Nebula experienced a minor incident on September 25, 2024 affecting Core Network and Mobile Applications and 1 more component, lasting 6h 12m. The incident has been resolved; the full update timeline is below.
Affected components
Update timeline
- investigating Sep 25, 2024, 10:41 AM UTC
Our engineering team is currently investigating reports of audio delay, and app connection issues for a small number of customers. We are working hard to identify the issue and will provide updates as they become available.
- investigating Sep 25, 2024, 10:51 AM UTC
We are continuing to investigate this issue.
- monitoring Sep 25, 2024, 10:59 AM UTC
This issue is now resolved and we are currently monitoring the situation, and will post a further update as a final confirmation.
- identified Sep 25, 2024, 11:49 AM UTC
Our engineers have received further reports of recurrence of the above issues and are investigating further with urgency. More updates to be provided shortly.
- monitoring Sep 25, 2024, 11:55 AM UTC
After further adjustments to traffic our engineers are now seeing services return to usual levels. Will continue monitoring with close attention and provide further updates once confident the incident is fully resolved.
- identified Sep 25, 2024, 12:04 PM UTC
Our engineers have received further reports of recurrence of the above issues and are investigating further with urgency. More updates to be provided shortly
- identified Sep 25, 2024, 12:19 PM UTC
We are continuing to work on a fix for this issue.

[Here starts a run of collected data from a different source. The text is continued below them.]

SrFeCO2 [P4/mmm] by DFT-LDA → total magnetic moment per atom 0.3 Bohr magnetons per atom
TlPbI2Br [P4/mmm] by AM05 → harmonic mean of the directional hole effective masses 0.112 mₑ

Calculated properties

formula, space group, functional, result, experiment
monoclinic Hf5N4Se4, "P2/m, no. 10", hybrid DFT (HSE06), calculated smallest direct gap 1.10 eV, -
tetragonal Al2TlNaSe4, "I422, no. 97", r²SCAN+rVV10, cell volume per atom 24 Å³ per atom, -
rhombohedral MoCoN2, "R3m, no. 160", DFT (r2SCAN), heat of formation -0.2 eV/atom, -
orthorhombic AuCs4Sb, "Cmcm, no. 63", hybrid DFT (HSE06), calculated smallest direct gap 0.58 eV, -
MgPt, P4/mmm, DFT-PBEsol, density 11.88 g/cm3; DOS(EF) 0.21 per eV per atom, -
rhombohedral CuAc2, "R-3m, no. 166", DFT-PBE, density 7.98 g/cm3; ΔE vs. competing phases 34 meV atom⁻¹; cohesive energy 3.70 eV/atom; DOS(EF) 1.28 per eV per atom, -
orthorhombic Sm2KSb3Se8, "Pnma, no. 62", r²SCAN+rVV10, cell volume per atom 27 Å³ per atom, -
BiInO3, R3c, DFT (r2SCAN), net magnetic moment μ 0.0 μ_B/atom, -
orthorhombic SeOF2 (seleninyl fluoride), "Pca2_1, no. 29", r²SCAN+rVV10, net magnetic moment μ 0.0 μ_B/atom, -
WO3, I4mm, r²SCAN+rVV10, calculated bandgap energy 1.1 eV, "WO3 (phase not stated): band gap = 2.7 eV (indirect, approximate)"
orthorhombic CsSnCl3 (cesium tin chloride), "Cmc2_1, no. 36", r²SCAN+rVV10, cell volume per atom 34 Å³ per atom, CsSnCl3 (Pm-3m): volume = 33.35 Å³/atom (diffraction)
PbFCl-type dysprosium oxychloride, -, r²SCAN+rVV10, cell volume per atom 16 Å³ per atom, -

[DFT-LDA] RhTa4Zr4 (I4/mmm) (remark: doubtful: it includes the strain energy of another functional's geometry): Zr8Rh–Ta8Rh mixing energy (I4/mmm endmembers as reference) = 165.8 meV per atom
[DFT (PBEsol)] HfTeH2 (R3m): average volume per atom = 13.3 Å^3/atom
[vdW-DF-C09] zinc-blende HgSe (F-43m), Cu substituting for Hg, 1 in 16: energy of substitution = 0.73 eV
[LDA+SOC] 1T-hafnium diselenide (P-3m1), 2D sheet, 4-layer stack: electron affinity = 5.33 eV
[DFT (PBEsol)] Ga3PtNb2 (10-10) (P63/mmc), 4.5-Å-thick slab: γ_surf = 1.88 J/m²
[r2SCAN+SOC] InTi4 (010) (Immm), 5.8-Å-thick slab: calculated electronic band gap = 0.00 eV
[HSE06+D3(BJ)] Sn3ZrS6Se2 (P3m1), Se-site Te (Te_Se) (next to 3 Zr), site fraction 1/6 (remark: doubtful: it includes the strain energy of another functional's geometry): energy of substitution = 0.88 eV
[r2SCAN+rVV10] ReW2NbSe8 (Imm2), neutral W antisite on the Se site (W_Se) (site 1 of 4), periodic cell with 24 atoms: mean outward relaxation of the nearest neighbours around the defect = -0.169 Å, maximum change in position of a host atom = 0.308 Å
[DFT (PBEsol)] Sn2Ni4CaSr (P-6m2), Sn-site In (In_Sn), site fraction 1/8: electronic density of states near the Fermi level (within about 0.4 eV) = 0.661 states/eV per atom
[DFT-LDA] GaIn3AsSb3 (R3m), In-site Pb (Pb_In) (next to 3 As and 1 Sb), site fraction 1/12: calculated E_gap (HOMO-LUMO) = 0.000 eV
[PET-MAD-S 1.6 (machine-learned potential)] Ti3WCu2 (P4/mmm): compression modulus = 135 GPa
[optB88-vdW] Nb2CSTe (P3m1), 2D sheet, 2-layer stack: calculated electronic band gap = 0.00 eV
[DFT (PBEsol)] 2H-MoSe2 (P63/mmc), Na substituting for Mo, 1 in 8 (remark: doubtful: it includes the strain energy of another functional's geometry): energy of substitution = 4.44 eV
[rMS-RPBEl] RaAs3 (C2/m), La substituting for Ra, 1 in 8: electronic density of states near the Fermi level (within about 0.4 eV) = 0.207 states/eV per atom
[MS-B86bl] Sc4B7C (P6/mmm), far pair: electronic density of states near the Fermi level (within about 0.4 eV) = 0.272 states/eV per atom, defect–defect interaction energy (negative if attractive) = -0.083 eV
[HSE06 hybrid DFT] Y3NdS6 (P21/m): calculated electronic band gap = 1.73 eV
[r2SCAN meta-GGA] MoWS2Se2 (C2/m), 2D sheet, 2-layer stack: E_vac − E_VBM = 5.97 eV
[HSE06 hybrid DFT] Cu5U (F-43m), neutral Cu vacancy defect (Vac_Cu) (16-fold site), periodic cell with 24 atoms: electronic density of states near the Fermi level (within about 0.4 eV) = 0.393 states/eV per atom, degree of spin polarisation around E_F = 23.15 %, maximum atom-resolved spin moment = 2.366 μ_B
[HISS] Ni2WTiSi2 (010) (P21/m), 5.4-Å-thick slab: E_vac − E_F = 4.98 eV
[r2SCAN meta-GGA] OsCs2Cl5Br (100) (I4mm), 3.6-Å-thick slab: net spin moment = 0.22 μB per atom
[r2SCAN0] IrRb2O2F4 (C2/m) (remark: doubtful): calculated maximum bandgap in the neighbourhood of the Fermi energy = 2.711 eV
[AM05] GeTe2 (germanium ditelluride) (C2/c), (001) surface plane, 14.4-Å-thick slab: electron affinity = 4.71 eV
[r2SCAN-L] CuPSe (Pnma): electronic density of states near the Fermi level (within about 0.4 eV) = 0.201 states/eV per atom
[SevenNet-l3i5+D3(BJ) (machine-learned potential)] SmKF4 (001) (Pnma), 7.7-Å-thick slab: γ_surf = 0.59 J/m²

- Na8Se3O [Pm-3m]: PBEsol (remark: doubtful: the cell and its end members may not have kept one structure) energy of mixing from Na2O and Na2Se in the Fm-3m structure 67.17 meV/atom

Calculated properties

Within HISS, a Sc4Rh2CoPd(10-10) slab (space group R-3m) (3.9 Å film) is found to have a calculated electronic band gap of 0.00 eV.

Within PBEsol, a Zn-for-Nb substitution (Zn_Nb) in monoclinic wolframite ScNbO4 (1 in 4) is found to have a total spin moment per cell of 3 Bohr magnetons and a largest on-site spin moment of 0.511 Bohr magnetons.

a NbCrTe5(100) slab (space group P21/m) (8.8 Å film) was studied in LDA, where its work function φ equals 5.02 eV.

La4AsTe3 (space group Cmmm) was studied in HSE12, where its electronic DOS in a window of about ±0.4 eV centered on the Fermi energy equals 0.391 states/eV per atom.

Simulation summary

Q: What does r2SCAN give for the (0001) surface of Zr5C4N (R-3m) (ending in half a plane of N over Zr)?
A: The outward displacement of the outermost N atoms relative to the slab centre is -0.36 Å.

Task: estimate the r2SCAN result for the Al₄CON₂(101) surface (I-42m) (terminated by a half layer of O over Al).
Answer: outward displacement of the outermost O atoms relative to the slab centre -0.08 Å

Q: What does r2SCAN give for the Li₂GeO₃(010) surface (Cmc2₁) (terminated by O over 2 Li)?
A: The outward displacement of the outermost O atoms relative to the slab centre is -0.12 Å.

Task: estimate the r2SCAN result for the LaNi₂Sn₂(103) surface (I4/mmm) (terminated by Ni over Sn).
Answer: outward displacement of the outermost Ni atoms relative to the slab centre -0.74 Å

Task: estimate the r2SCAN+rVV10 result for the (10-1) surface of KNbPdTe3 (P21/m) (ending in PdTe over Te).
Answer: outward displacement of the outermost Te atoms relative to the slab centre -0.01 Å and outward displacement of the outermost Pd atoms relative to the slab centre -0.38 Å

Task: estimate the r2SCAN result for the CrP(100) surface (Pnma) (terminated by P over Cr).
Answer: outward displacement of the outermost P atoms relative to the slab centre -0.14 Å

Q: What does r2SCAN give for the layered perovskite NaYTiO₄(211) surface (Pbcm) (terminated by O (out of Na₂O) over 2 Na (out of Na₂O) and 2 O)?
A: The outward displacement of the outermost O atoms relative to the slab centre is -0.36 Å.

Q: What does r2SCAN give for the (0001) surface of α-MnAs (P63/mmc) (ending in half a plane of Mn over As)?
A: The outward displacement of the outermost Mn atoms relative to the slab centre is -0.22 Å.

Q: What does r2SCAN+U give for the SrCo₄O₈(001) surface (C2/m) (terminated by a half layer of Sr over 4 O)?
A: The outward displacement of the outermost Sr atoms relative to the slab centre is -0.35 Å.

Task: estimate the r2SCAN result for the C49 TiSi₂(010) surface (Cmcm) (terminated by Si over Ti).
Answer: outward displacement of the outermost Si atoms relative to the slab centre -0.13 Å

Q: What does r2SCAN give for the (10-1) surface of CsLa(SO4)2 (P21/c) (ending in half a plane of O over half a plane of O, half a plane of O, S, half a plane of O, CsLaO, S, O, O, O, O, O, O, S, CsLaO and 2 O)?
A: The outward displacement of the outermost O atoms relative to the slab centre is -0.10 Å.

Q: What does r2SCAN give for the epsilon-Cu₃Sn(001) surface (Pmmn) (terminated by Sn over Cu)?
A: The outward displacement of the outermost Sn atoms relative to the slab centre is 0.10 Å.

- monitoring Sep 25, 2024, 12:20 PM UTC
After further adjustments to traffic our engineers are now seeing services return to usual levels. Will continue monitoring with close attention and provide further updates once confident the incident is fully resolved.

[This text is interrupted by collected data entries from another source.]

{"formula": "Sr8O7(O2)", "sg": "Immm, No. 71", "xc": "r²SCAN", "average volume per atom [Å3/atom]": 17.0}
{"formula": "Cr3Nb9S16", "sg": "C2/m, No. 12", "xc": "r²SCAN", "average volume per atom [Å3/atom]": 17.5}
{"formula": "Tl2S", "sg": "Cmce, No. 64", "xc": "r2SCAN+rVV10", "average volume per atom [Å3/atom]": 29.5, "measured": "Tl2S (R3): volume 28.71 Å³/atom (diffraction)"}
{"formula": "ordered K1.5Na0.5Ge2O3", "sg": "R3, No. 146", "xc": "r²SCAN", "average volume per atom [Å3/atom]": 17.6}
{"formula": "TiW4N6", "sg": "C2221, No. 20", "xc": "r²SCAN", "average volume per atom [Å3/atom]": 10.5}
{"formula": "HfSiS", "sg": "P4/nmm, No. 129", "xc": "r²SCAN", "average volume per atom [Å3/atom]": 16.6, "measured": "volume 16.52 Å³/atom (diffraction)"}
{"formula": "La4FeAl3O12", "sg": "R-3c", "xc": "r2SCAN+U", "average volume per atom [Å3/atom]": 11.2}
{"formula": "Zn7BeTeSe7", "sg": "P1, No. 1", "xc": "r²SCAN", "average volume per atom [Å3/atom]": 22.6}
{"formula": "Ga18Al17Ge2As35", "sg": "P1, No. 1", "xc": "r²SCAN", "average volume per atom [Å3/atom]": 22.9}
{"formula": "Ba23SnMo8O48", "sg": "P1, No. 1", "xc": "r2SCANh", "average volume per atom [Å3/atom]": 16.5}
{"formula": "Cs2LiSbCl6", "sg": "Fm-3m", "xc": "r2SCAN+rVV10", "average volume per atom [Å3/atom]": 28.3}
{"formula": "Li8Sr2Al2Sb2Se5", "sg": "R-3m, No. 166", "xc": "r²SCAN", "average volume per atom [Å3/atom]": 22.6}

According to DFT (r2SCAN), Ti4SbN2S [P-6m2] has a colour parameter L* of 79, an a* coordinate in CIELAB color space of 0.00, a CIE b* of 4 and a C* of 4.
According to r2SCAN+rVV10, orthorhombic HfSe5 [Cmcm] has a colour parameter L* of 74, an a* coordinate in CIELAB color space of 0.00, a CIE b* of 7 and a C* of 7.
At the DFT (r2SCAN) level, monoclinic HfGa2Al6 [C2/m] shows a colour parameter L* of 89, an a* coordinate in CIELAB color space of 0.00, a CIE b* of -1 and a C* of 1.
At the DFT (r2SCAN) level, tetragonal Ru5AlGe4 [P4/mmm] shows a colour parameter L* of 72, an a* coordinate in CIELAB color space of 0.00, a CIE b* of -6 and a C* of 6.
At the DFT (r2SCAN) level, PrOs4Sb12 [Im-3] shows a colour parameter L* of 74, an a* coordinate in CIELAB color space of 0.00, a CIE b* of -4 and a C* of 4.
At the DFT (r2SCAN) level, tetragonal Co2MoGa [P4/mmm] shows a colour parameter L* of 77, an a* coordinate in CIELAB color space of 2, a CIE b* of -4 and a C* of 5.
According to r2SCAN+rVV10, TiCuBi [Pmma] has a colour parameter L* of 76, an a* coordinate in CIELAB color space of 2, a CIE b* of -1 and a C* of 2.
At the DFT (r2SCAN) level, TiRh2 [Pnma] shows a colour parameter L* of 80, an a* coordinate in CIELAB color space of 1, a CIE b* of -2 and a C* of 3.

{"formula": "orthorhombic Cs2TaBrCl3I2", "sg": "Fmm2", "xc": "r2SCAN+SOC", "energy of mixing ΔE_mix (reference states: Cs2TaCl4I2 and Cs2TaBr4I2, both in space group I4/mmm) [meV per atom]": 0.907}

ZnI2O6 [P3] / PBEsol+D3 (remark: doubtful: it includes the strain energy of another functional's geometry) / energy of formation: -0.6 eV per atom
Cd2ZnTe3 [I-4m2], Mn on the Zn site (MnZn), substituted fraction x = 1/5 / DFT (PBEsol) / lattice constant a: 4.490 Å / lattice constant c: 19.16 Å / mean distance from the doped site to its 4 nearest neighbours: 2.694 Å / change in volume per atom: 0.355 %
Sr2Bi [I4/mmm] / PBE+D3 (remark: doubtful: it includes the strain energy of another functional's geometry) / energy of formation: -0.8 eV per atom
RuB2 [Pmmn], neutral O interstitial, 24-atom cell / DFT (PBEsol) / density of states within about 0.4 eV of the Fermi level: 0.256 states/eV per atom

Simulation summary

When TaWC2 (P4/mmm) is calculated with PW91 (remark: doubtful: it includes the strain energy of another functional's geometry), the excess enthalpy over a mechanical mixture of Fm-3m TaC and Fm-3m WC is -3.685 meV per atom.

Computed values

1. CsCl-type LiAg, +2% isotropic strain within the (110) plane: r²SCAN calculated Eg 0.00 eV
2. HgZnSTe (space group #160): r²SCAN (remark: doubtful: the gap is so narrow that the bands may be crossed or inverted) calculated Eg 0.07 eV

According to HISS, orthorhombic SrPdMnGe2 (F222) has a computed band gap of 0.0 eV.
According to HSE06, orthorhombic Zr2ZnGa5 (Cmmm) has a computed band gap of 0.0 eV.
At the RS-DDH level, tetragonal Sr3PtO4 (I4/mmm) (on the lattice of Ba3PtO4) shows a computed band gap of 3.6 eV.
According to evGW0@r2SCAN, tetragonal KLiMg2Bi2 (P4mm) has a computed band gap of 1.1 eV.
According to TASK, orthorhombic Cd3ZnTe3S (Pmm2) (-2% uniaxial strain along [001]) has a computed band gap of 1.7 eV.
According to PBEsol, orthorhombic Na3InP2 (Ibam) (-1% biaxial strain in the (001) plane) has a computed band gap of 0.8 eV. In the lab, unstrained Na3InP2 (P21/c) shows a band gap of 1.37 eV (powder, UV-Vis reflectance).
At the HSE06 level, Mg3CdO4 (C2/m) (on the lattice of Mg3ZnO4) shows a computed band gap of 4.6 eV.
According to HISS, BaSi (Cmcm) has a computed band gap of 0.0 eV.
According to HSE06, orthorhombic Ga3AlBP5 (Imm2) (on the lattice of Ga3AlBAs5) has a computed band gap of 1.7 eV.
At the HSE06 level, LaAlO3 (Imma) shows a computed band gap of 5.2 eV. Measurements on LaAlO3 (perovskite, R-3c) find a band gap of 5.6 eV.
According to HSE06, full-Heusler TiFe2Ge (Fm-3m) has a computed band gap of 1.8 eV.
According to vdW-DF-cx, rhombohedral magnesium nitride (Mg3N2) (R-3c) (at 16 GPa) has a computed band gap of 1.9 eV. In the lab, Mg3N2 (anti-bixbyite, Ia-3) at ambient pressure shows a band gap of 2.8 eV.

- resolved Sep 25, 2024, 04:54 PM UTC
Following a successful monitoring period we can confirm resolution and closure of this issue.

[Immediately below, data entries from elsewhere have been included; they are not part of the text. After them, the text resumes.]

Simulation summary

1. zinc-blende aluminum nitride, strained +1.2% in shear between [001] and [110]: M08-SO calculated smallest direct gap 8.453 eV; vs observed: AlN (F-43m): smallest direct gap 5.93 eV (film, spectroscopic ellipsometry)
2. CoFe2 in No. 139: r²SCAN average volume per atom 11.5 A^3/atom
3. TiAu2F6 in No. 162: PET-MAD-S 1.6+D3(BJ) (machine-learned potential) (remark: doubtful: the cell is unstable against strain in DFT) incompressibility 85 GPa
4. Ru3WNbTa in No. 6: PET-OMat-S (machine-learned potential) (remark: without LO-TO splitting) maximum zone-center phonon frequency (no LO-TO splitting) 236 1/cm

First-principles data

crystal	space group	case	theory	remark	result	experiment
yellow-phase CsSnI3	Pnma	-	AM05	-	unit cell dimension a 10.767 Å; lattice constant b 4.752 Å; unit-cell parameter c 17.891 Å	a = 10.35, b = 4.763, c = 17.684 Å (300 K, diffraction, on the paper's own axes)
skutterudite CoSb3	-	-	PBE	-	bulk modulus 85 GPa	bulk modulus = 84 GPa (skutterudite)
Cu2MgSiS4	Pmn21	-	LAK	-	theoretical direct band gap 2.33 eV	band gap = 3.2 eV (orthorhombic)
rock-salt BaO	Fm-3m	using the r²SCAN-relaxed structure	r2SCAN with spin-orbit coupling, by independent particles and with the shift to HSE06's gap, at 589 nm	-	RI 1.97; Δn 0.000	refractive index = 1.98 (rock-salt, at 589 nm)
scheelite ZrGeO4	-	-	vdW-DF2	-	volume 11 A^3/atom	volume = 10.41 Å³/atom (diffraction)
monoclinic B4 C1	Cm	-	r2SCAN	-	shear-wave speed 9.15 km/s; Debye temperature θD 1545 K	B4 C1 (R-3m): transverse speed of sound = 8.84 km/s (ceramic, 298 K, ultrasonic); B4 C1 (rhombohedral, R-3m): Debye temperature = 1300 K
MoPt2-type VPt2	-	-	PBEsol	-	formation energy per atom -0.6 eV per atom	formation enthalpy = -111.6 kJ/mol, or -0.3856 eV/atom (direct synthesis calorimetry at 1473 K)
CdCl2-type CoCl2	-	-	optB88-vdW	-	Co spin moment 2.49 Bohr magnetons	ordered moment = 3.1 μB (rhombohedral, for Co, neutron diffraction)
hexagonal Sc3In	P63/mmc	-	BLYP	-	formation energy per atom -0.3 eV per atom	-
rhombohedral TiF3	-	-	r2SCAN+D3	-	formation energy per atom -3.6 eV per atom	formation enthalpy = -1435 kJ/mol (298 K)
alpha-Ti	P63/mmc	-	revTPSS	-	C33 206 GPa; C44 47.8 GPa; C66 52.5 GPa	C33 = 183 GPa (hcp, single crystal, 298 K), C44 = 46.7 GPa (hexagonal, single crystal, 293 K), C66 = 35.2 GPa (single crystal)
orthorhombic Ge1 P4 Rb4 Se12	Pca21	-	BLYP	it relaxed far from the starting structure	formation energy per atom -0.6 eV per atom	-
hexagonal WC	P-6m2	-	r2SCAN+D3	-	volume 10 A^3/atom	volume = 10.32 Å³/atom (diffraction)
trigonal Br2 Mn1	P-3m1	-	LAK	-	Mn spin moment 4.54 Bohr magnetons	ordered moment = 5 μB (trigonal, for Mn, 1.35 K)
tolbachite (CuCl2)	-	-	rev-vdW-DF2	-	formation energy per atom -0.7 eV per atom	formation enthalpy = -220.1 kJ/mol (298 K)
monoclinic Ba1 Ga2 O8 Si2	C2/c	-	r2SCAN+D4	-	volume 15 A^3/atom	volume = 14.66 Å³/atom (diffraction)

[r2SCAN+rVV10] SiH4 adsorbed on a free sheet of graphene, coverage 0.77 per nm², intact: nearest nonbonded approach of adsorbate Si to surface C = 3.43 angstrom, largest Si-H bond length change upon adsorption = 0.002 angstrom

- postmortem Sep 26, 2024, 12:39 PM UTC
At 11:42 on 25th September, some of our partners reported a long delay when initiating calls. At that time, we were already investigating an issue which had caused one of our core telephony clusters to stop processing traffic. This had the effect of increasing the traffic to other clusters, hence the reduced response time. Even though the load balancers had responded appropriately, this was not fast enough to cause a backlog in calls. As a result of this incident, our engineers have initiated two workstreams: the first is to identify and permanently fix the root cause of the server issue in one of the clusters; the second is to investigate ways to make the response of the load balancer faster to limit the effect of such issues.